9.4.2 Measure-Based Conditional Models for Databases

Let us regards a finite set $\mathcal{I}$ of items as atomic sentences. Then, a language $\mathcal{L}_\mathrm{gCL}(\mathcal{I})$ for graded conditional logic is formed from $\mathcal{I}$ as the set of sentences closed under the usual propositional operators such as $\top $, $\bot $, $\lnot $, $\wedge $, $\vee $, $\rightarrow $, and $\leftrightarrow $ as well as ${{\Box }\!\rightarrow }_k$ and ${{\Diamond }\!\rightarrow }_k$ (graded conditionals) for $0 < k \le 1$ in the usual way.

1.
If $x\in \mathcal{I}$ then ${x\in \mathcal{L}_\mathrm{gCL}(\mathcal{I})}$.
2.
$\top , \bot \in \mathcal{L}_\mathrm{gCL}(\mathcal{I})$.
3.
If ${p\in \mathcal{L}_\mathrm{gCL}(\mathcal{I})}$ then ${\lnot {p} \in \mathcal{L}_\mathrm{gCL}(\mathcal{I})}$.
4.
If $p,q\in \mathcal{L}_\mathrm{gCL}(\mathcal{I})$ then $p\wedge q$, $p\vee q$, $p \rightarrow q$, $p \leftrightarrow q \in \mathcal{L}_\mathrm{gCL}(\mathcal{I})$,
5.
If [$p,q \in \mathcal{L}_\mathrm{gCL}(\mathcal{I})$ and $0 < k \le 1$] then $p {{\Box }\!\rightarrow }_k q$, $p {{\Diamond }\!\rightarrow }_{k} q \in \mathcal{L}_\mathrm{gCL}(\mathcal{I})$.

A measure-based conditional model is defined as a family of minimal conditional model (cf. Chellas [7]):

Definition 9.7

Given a database $\mathcal{D}=\langle {T,V}\rangle $ on $\mathcal I$ and a fuzzy measure m, a measure-based conditional model $\mathcal{M}^{m}_\mathrm{g\mathcal{D}}$ for $\mathcal D$ is a structure

$$\begin{aligned} \langle {W,\{g_k\}_{0<k\le 1},v}\rangle , \end{aligned}$$

where (1) $W=T$, (2) for any world (transaction) t in W and any set of itemsets X in $2^\mathcal{I}$, $g_k$ is defined by a fuzzy measure m as

$$\begin{aligned} g_k(t, {X})\mathop {=}\limits ^\mathrm{def} \{ {Y}\subseteq 2^{W} \; | \; m({Y},{X})\ge k\}, \end{aligned}$$

and (3) for any item x in $\mathcal{I}$, $v(x,t)=\mathsf{1}\ { \mathsf{iff} }\ x\in V(t)$. $\blacksquare $

The model $\mathcal{M}^{m}_\mathrm{g\mathcal{D}}$ is called finite because so is W. Further, in this paper, we call the model $\mathcal{M}^{m}_\mathrm{g\mathcal{D}}$ uniform since functions $\{g_k\}$ in the model does not depend on any world in $\mathcal{M}^{m}_\mathrm{g\mathcal{D}}$.

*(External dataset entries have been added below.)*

Computed values

TiAl3-type VPt₃ (-0.75% biaxial strain in the (100) plane) was studied in MEAM (force field), where its strain energy per atom equals 1.827 meV/atom and its mean in-plane normal stress in the tension-positive convention equals -2.732 GPa.
Mg5Cd (space group Amm2) was studied in HSE06 (remark: doubtful), where its N(E) within ~0.2 eV of E_F equals 0.292 states/eV per atom.
rhombohedral USn (space group R3̄m) (+2.4% uniaxial strain along [0001]) was studied in MACE-MPA-0 (machine-learned potential), where its atomic volume equals 24.2 Å3/atom.
Ti5Sn3 (space group P63/mcm) was studied in LDA, where its N(E) within ~0.4 eV of E_F equals 0.967 states/eV per atom.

Simulation summary

When the TiAl/Cd2SeTe(001) interface is calculated with r2SCAN with HSE06 band edges (remark: this method failed a lab check: a barrier's change between two contacts on one III–V crystal; this method failed a lab check: a barrier's change between two nitrides or other such compounds on Si or Ge), the electron barrier is -0.04 eV and the hole barrier is 1.13 eV.
We ran r2SCAN+rVV10 on tetragonal LaOCl(001) deposited on tetragonal Mo2N(001) (remark: this method missed its lab check) and found that its static permittivity of the film's bulk crystal along the normal is 10.5 and its electronic permittivity of the film's bulk crystal along the normal is 3.95.
When orthorhombic ZrSi2(021) deposited on hexagonal CaAgP(10-10) is calculated with r2SCAN+rVV10 (remark: this method failed a lab check: work of separation), the work of separation is 1.77 J/m².
We ran r2SCAN with HSE06 band edges on the FePt3/β-Ga2O3(100) interface (remark: this method failed its lab check) and found that its electron barrier is 1.16 eV and its hole barrier is 3.03 eV.
We ran r2SCAN+rVV10 with HSE06 band edges on SiO2(110) [I-42d] covered by orthorhombic Au2O3(100) and found that its valence offset (film less substrate) is 1.24 eV and its conduction offset (film less substrate) is -4.08 eV.
When trigonal MgAl2C2(10-11) covered by cubic SiGe(110) is calculated with r2SCAN+rVV10 with HSE06 band edges, the valence offset (film less substrate) is 0.59 eV and the conduction offset (film less substrate) is -0.93 eV.
When the Zr3Au/GaP(100) interface is calculated with r2SCAN with HSE06 band edges (remark: this method failed its lab check), the electron barrier is 0.96 eV and the hole barrier is 1.27 eV.
We ran r2SCAN with HSE06 band edges on the Ti5Si3/Si(100) interface, with Al segregation (remark: this method failed its lab check) and found that its electron barrier is 0.33 eV and its hole barrier is 0.79 eV.
We ran r2SCAN+rVV10 with HSE06 band edges on hexagonal Hf(10-10) on top of monoclinic LiTa3O8(010) (remark: this method failed a lab check: a barrier's change between two metals on one substrate) and found that its electron barrier is 0.26 eV and its hole barrier is 4.65 eV.
We ran DFT (r2SCAN) on NbC on Ge(110) and found that its interface energy is 0.96 J/m².
We ran r2SCAN+rVV10 on orthorhombic Cr3C2(001) deposited on hexagonal HfB2(11-20) and found that its work of separation is 5.41 J/m², its shortest distance across is 1.72 Å and its contact potential is 0.30 eV.
When Se substituting for Si at the NiSi2(001)/Si(001) interface (areal density 1.69 × 10¹⁴ cm⁻²) is calculated with hybrid DFT (HSE06) (remark: a lone dopant may differ; an idealized interface; the same calculation in r2SCAN failed its lab check), the electron barrier is 0.30 eV and the hole barrier is 0.85 eV.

Crystal, Space group, Case, Theory, Result
monoclinic CoMnSi2 (20-1), P21, -, r2SCAN meta-GGA, surface formation energy 1.83 J m⁻²
monoclinic In5As3N2, P21, no spin, r²SCAN+rVV10, heat of formation -0.21 eV/atom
[B2GP-PLYP-D3(BJ)//ωB97X-D3(BJ)] gas-phase dissociative ionization e⁻ + Ru(CO)4(PMe3) → Ru(CO)3(PMe3)⁺ + CO + 2 e⁻ (remark: not checked against measurements): thermochemical reaction threshold ΔE(0 K) = 8.50 eV
[ωB97M-V//ωB97X-D3(BJ)] gas-phase ion-pair formation e⁻ + MoOCl(NMe2) → MoCl(NMe2)⁺ + O⁻ + e⁻ (remark: not checked against measurements; a ground state's spin is unsure): thermochemical reaction threshold ΔE(0 K) = 11.87 eV
[B2GP-PLYP-D3(BJ)//ωB97X-D3(BJ)] e + AlHCl2 → H + AlCl2+ + 2e (dissociative ionization, gas phase) (remark: not checked against measurements): thermochemical reaction threshold ΔE(0 K) = 11.29 eV
[CCSD(T)//ωB97X-D3(BJ)] formation of the As(OH)2⁺/O⁻ ion pair in electron collisions with free AsO(OH)2 molecules (remark: not checked against measurements): thermochemical reaction threshold ΔE(0 K) = 9.72 eV
[ωB97M-V//ωB97X-D3(BJ)] WF4⁻ formation by electron attachment to gas-phase WF4Cl with loss of a neutral chlorine atom (remark: not checked against measurements): thermochemical reaction threshold ΔE(0 K) = 1.13 eV
[B2GP-PLYP-D3(BJ)//ωB97X-D3(BJ)] dissociative electron ionisation of an isolated MoOFCl molecule giving neutral MoOCl, F⁺ and 2 outgoing electrons (remark: not checked against measurements): thermochemical reaction threshold ΔE(0 K) = 23.00 eV
[PBE0-D3(BJ)//ωB97X-D3(BJ)] gas-phase dissociative ionization e⁻ + HfCl3(OiPr) → HfCl2(OiPr) + Cl⁺ + 2 e⁻ (remark: not checked against measurements): thermochemical reaction threshold ΔE(0 K) = 18.23 eV
[B2GP-PLYP-D3(BJ)//ωB97X-D3(BJ)] formation of the PF2⁺/Cl⁻ ion pair in electron collisions with free PF2Cl molecules (remark: not checked against measurements): thermochemical reaction threshold ΔE(0 K) = 8.94 eV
DFT results

r2SCAN meta-GGA predicts that V2RbAsO8 in #147 has a distance to the next valence band of 0.00 eV.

Calculated properties

We ran DFT-r2SCAN on Sc5Cu4Al in P4/mmm, No. 123 and found that its modulus of rigidity is 44.7 GPa, its Young's modulus E is 115 GPa, its Poisson ratio (ν) is 0.29, its crystallographic density Dx is 4.81 g/cm³, its inverse volume compressibility is 92.5 GPa and its universal elastic anisotropy index is 0.70.
When Y3Mg2Zn2 in C2/m is calculated with DFT-r2SCAN, the modulus of rigidity is 26.5 GPa, the Young's modulus E is 67.8 GPa, the Poisson ratio (ν) is 0.28, the crystallographic density Dx is 4.41 g/cm³, the inverse volume compressibility is 51.3 GPa and the universal elastic anisotropy index is 0.96.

Simulation summary

formula & space group & system & theory & remark & result & experiment \\
\hline
Li2CdZnP2 & R3m & - & rVV10 & - & calculated min. direct gap 0.725 eV & - \\
Rb4AuCl3 & Pm-3m & - & EV93 & - & calculated min. direct gap 3.944 eV & - \\
HfTi2S6 & P-31m & - & HSE03+SOC & - & calculated min. direct gap 1.378 eV & - \\
MgSeO4 & Pmn2_1 & - & DFT (LDA) & - & calculated min. direct gap 3.500 eV & - \\
LiNbSeO6 & R3 & on the lattice of LiNbTeO6 & DD-RSH-CAM & - & calculated min. direct gap 3.665 eV & - \\
GaAlN2 & Pmc21 & -3% biaxial strain in the (001) plane & DFT-HSE06 & - & calculated min. direct gap 4.591 eV; energy relative to the unstrained structure 31.25 meV/atom; mean in-plane stress (negative in compression) -15.84 GPa & - \\
Ba2CdO3 & C2/c & - & DFT-HSE06 & - & calculated min. direct gap 3.479 eV & - \\
Zn2CdO3 & Immm & - & DFT-HSE06 & doubtful & calculated min. direct gap 0.721 eV & - \\
CsRbS2 & Pmc21 & - & DFT-HSE06 & - & calculated min. direct gap 2.936 eV & - \\
SnSiGe2 & Pmm2 & at 4.5 GPa & HSEsol & - & calculated min. direct gap 0.691 eV & - \\
Ba2AgAs & R-3m & on the lattice of Ba2AgP & DFT-HSE06 & - & calculated min. direct gap 1.123 eV & - \\
Ga3AlP2As2 & Pmm2 & at 1 GPa & DFT-r2SCAN & - & calculated min. direct gap 1.729 eV & - \\
AgCaYF6 & P3 & - & HISS & - & calculated min. direct gap 6.737 eV & - \\
Mg3ZnO4 & P-43m & at 16 GPa & WC & - & calculated min. direct gap 3.121 eV & - \\
K2NaBi & F-43m & on the lattice of K2NaSb & DFT-HSE06 & - & calculated min. direct gap 0.770 eV & - \\
chalcopyrite ZnGeP2 & I-42d & +3.38% shear strain between [100] and [001] & DFT-r2SCAN & - & calculated min. direct gap 1.517 eV & unstrained ZnGeP2 (chalcopyrite, I-42d): smallest direct gap = 2.34 eV (298 K, at Gamma) \\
We ran r²SCAN on a Zn atom (neighbours O at 1.89, 1.95, 1.99 and 2.10 Å; nearest metal In at 2.98 Å; 3.66 Å from the defect) at an O vacancy holding two H (charge +1; as two H on metals; the missing O was bonded to 2 In and 1 Ga; nearest metals Ga at 1.7 Å, In at 2.0 Å, In at 2.4 Å, Ga at 3.3 Å and Zn at 3.9 Å) in a-InGaZnO4 (low density, 4.75 g/cc) (remark: a learned potential made the glass; the structure isn't a minimum in HSE06; the isotropic part lacks core polarization; this form is never the stable one in HSE06) and found that its A_iso(⁶⁷Zn) is -0.6 MHz, its ⁶⁷Zn hyperfine principal value (smallest in magnitude) is -1.4 MHz, its ⁶⁷Zn hyperfine tensor eigenvalue of second-largest magnitude is 1.4 MHz and its zinc-67 principal hyperfine parameter A of largest magnitude is -1.9 MHz.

## Cu₈Bi₂₂YGdO₄₈ (space group P1, triclinic)
r2SCAN+U results
remark: the magnetic order is undecided
largest local moment: 6.85 Bohr magnetons

## Sn₇Co₁₆Fe₈P (space group Fm-3m, cubic)
DFT-r2SCAN results
compression modulus: 184 GPa

## ordered SrZr₀.₅Ti₀.₅N₂ (space group P4mm, tetragonal), (110) face
DFT-r2SCAN results
surface formation energy: 1.42 J m-2

## Ta2Si3As (space group P4/nmm)
DFT-r2SCAN results
formation energy: -0.45 eV/atom

## CaLaLuHfO6 (space group Pc), (112) surface
DFT-r2SCAN results
surface formation energy: 1.35 J m-2

## WAcO₄ (space group Cmcm, orthorhombic)
DFT-r2SCAN results
volume per atom: 14.1 Å3/atom

## Ba₅Sb₂O₂ (space group P4/mmm, tetragonal)
r2SCAN+rVV10 results
total magnetic moment per atom: 0.00 μB/atom

## ordered AlSb₀.₇₅As₀.₂₅ (space group P-43m, cubic)
r2SCAN+rVV10 results
shear modulus G: 35 GPa
Young's modulus (Y): 87 GPa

Calculations on LiO [P42/mnm] with HSE06+BSE yield a binding energy Eb of the lowest-energy direct exciton of 3.943 eV and a spectral position of the lowest-energy bright exciton of 4.886 eV. With DFT-PBEsol, we obtain for Ba4YLu3O10 [C2] an electron effective mass of 0.47 m0. With r²SCAN+D3(BJ), we obtain for InGaAl4Te6 [Cm] a hole effective mass mh* harmonically averaged over directions of 0.495 m0, a maximum phonon frequency at Γ (simulation cell) of 423.5 cm^-1 and a ΔH_mix relative to GaAl2Te3 (C2/m) and InAl2Te3 (C2/m) of 3.019 meV per atom. With DFT-PBEsol, we obtain for ordered ZnS0.5Se0.25Te0.25 [R3m] a lowest optical phonon frequency at Γ (imaginary shown as negative) of 37.73 cm^-1. Calculations on Cr2MoRh6Pt3 [C2/m] with BLYP yield a theoretical band gap Eg of 0.00 eV. Calculations on Zr3ZnAl2 [P4/mmm] with DFT-HSE06 yield a theoretical band gap Eg of 0.00 eV. With r²SCAN+rVV10, we obtain for SnHgSeTe [P63mc] a ΔEf of -0.15 eV/atom. Calculations on Cu6Ga2N [Fm-3m] with PET-OMAD-S (machine-learned potential) yield an isotropic shear modulus μ (Hill approximation) of 30.80 GPa, a Young's modulus (Voigt–Reuss–Hill average) of 85.86 GPa, a c11 of 187.9 GPa, a c12 of 108.0 GPa, a c44 of 25.87 GPa and a ν_VRH of 0.394.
Calculated properties

coincidence interface of Al3Sc(111) with Si-terminated 3C-SiC(111), 4:13 coincidence cell, rotation angle 13.9°, SiC strained by 4.1% and 4.1% by PBEsol (remark: not checked against measurements; an idealized interface; the partner is strained, as a thick film wouldn't be) → work of separation for cleavage within the Al₃Sc, with its interfacial layer left attached 2.42 J m⁻²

The truth condition for ${{\Box }\!\rightarrow }_k$ in a grade conditional model is given by

$$\begin{aligned} \mathcal{M}^{m}_\mathrm{g\mathcal{D}},t\models p{{\Box }\!\rightarrow }_k q\ { \mathsf{iff} }\ \Vert {q}\Vert ^{\mathcal{M}^{m}_\mathrm{g\mathcal{D}}}\in g_k(t, \Vert {p}\Vert ^{\mathcal{M}^{m}_\mathrm{g\mathcal{D}}}), \end{aligned}$$

where

$$\begin{aligned} \Vert p\Vert ^{\mathcal{M}^{m}_\mathrm{g\mathcal{D}}}\mathop {=}\limits ^\mathrm{def}\{t\in W(=T)\;|\; \mathcal{M}^{m}_\mathrm{g\mathcal{D}},t\models p\}. \end{aligned}$$

The basic idea of this definition is the same as in fuzzy-measure-based semantics for graded modal logic defined in [12–14].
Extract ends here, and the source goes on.